The ninth film in the long-running horror franchise does not tone down its violence for Netflix, but it switches off the realism. Part reboot and part sequel, the new movie siphons buckets of blood through broken glass, tire irons, sledge hammers, head-on car impacts, and, of course, the trusty chainsaw. It needs oil, one of the few actual suspenseful moments in the gorefest comes when it is ripped out of the wall which protected the town from it. It takes more than a few pulls to get it started.

“I wish I knew you all were coming, I’d have put my face on,” we hear from the old lady, Mrs. Mc (Alice Krige), being run out of her residence as caretaker of the local orphanage, and for an all-too brief moment, we get the false hope of comic relief. But no, this film goes for serious scares, and the creepy old lady is actually not the bad guy here, it is Melody (Sarah Yarkin), her chef partner Dante (Jacob Latimore), and his fiancé Lila (Elsie Fisher), the wealthy usurpers turning her ghost town into a mecca of opportunity for hipsters wanting to “build a better world.” Change is scary. Gentrification goes two ways.

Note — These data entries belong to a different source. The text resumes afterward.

# Surrogate-model predictions for possibly hypothetical materials (not simulated directly)

- FeSi42Ti20 (P2): ML-hybrid DFT (HSE06) predicted band gap 0.00 eV
- melt-quenched amorphous AsTeSe (atomic ratio As:Te:Se = 26:41:33): ML-r2SCAN+D3 (remark: a learned potential made the glass) formation energy 0.06 eV per atom
- In0.8125Al0.1875As/Hg0.4375Zn0.5Mg0.0625Se0.8125Te0.1875 on InP(110): ML-HSE06 + spin-orbit coupling (remark: this method failed a lab check) conduction band offset Ec(Hg0.4375Zn0.5Mg0.0625Se0.8125Te0.1875) − Ec(In0.8125Al0.1875As) -0.24 eV
- ScAl3 (111) (Pm-3m) with a Li (111) (Im-3m) overlayer, coincidence cell 3: ML-r2SCAN+rVV10 (remark: this method failed a lab check) work of separation W_sep 1.59 J m⁻²
- Ge3NbW4 (I4/mcm), (2 1 1) facet: ML-DFT (r2SCAN) work function 4.41 eV
- YPt3 on AlN(0001): ML-DFT (r2SCAN) specific interface energy γi 1.60 J m⁻²
- Ca2MnO3 (I4/mmm): ML-hybrid DFT (HSE06) ε_inf 3.71
- Ba20Ga7Ir6O21 (P21): ML-DFT (r2SCAN) bulk modulus B 73 GPa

The film is set in the present day, 50 years after the original incidents, in the Texas town of Harlow, and the social updates all get duly noted. Elsie Fisher’s Lila is a survivor of a school shooting but it is ultimately just another massacre in her life. Mrs. Mc gets canceled for displaying a confederate flag. Richter (Moe Dunford), the good old boy who loves to spew diesel, gets canceled for saying the new rich kids on the block are just a cult. The cult aspect would have been more interesting, and when he repeats it, he appears to be revealing an underlying plot development with dire conspiratorial suspense. It doesn’t come. Don’t wait for it. He takes one look in the mirror and goes down for the count. At least he gets the motor running on the chainsaw.

The only reason Sally became a Texas Ranger with a lifelong obsession to take down Leatherface is because Jamie Lee Curtis did it in the 2018 reboot of John Carpenter’s “Halloween.” The original Leatherface, played by Gunnar Hansen, was a bit of a morning cartoon comic foil. Here, Mark Burnham’s Leatherface has grown up into a sad old man, who just lost his mama, and has to keep up a brave face. In this case, a Porky Pig mask, but we hope he’ll replace it for anyone else’s he might slash off along the way. 

Leatherface isn’t sympathetic, like they tried to make him in “Texas Chainsaw 3D” and “Leatherface,” or as he naturally was in the original. Here, he’s just another serial killer with a wood chipper on his shoulder. We may cheer as he lops off the limbs of the investors on the tour bus, but it’s just more of the same. Much more. “Texas Chain Saw Massacre” mainly suggested gore, which made it more frightening. There are gallons more in this remake. But it is just forgettable. Movies about Texas chainsaw massacres should not be made with big budgets. This is shot on old style cameras, but it’s done more for vintage value, like the real-estate flipping hipsters in the movie. The new “Texas Chainsaw Massacre” sequel catches the same old blood. 

Texas Chainsaw Massacre” begins streaming Feb. 18 on Netflix.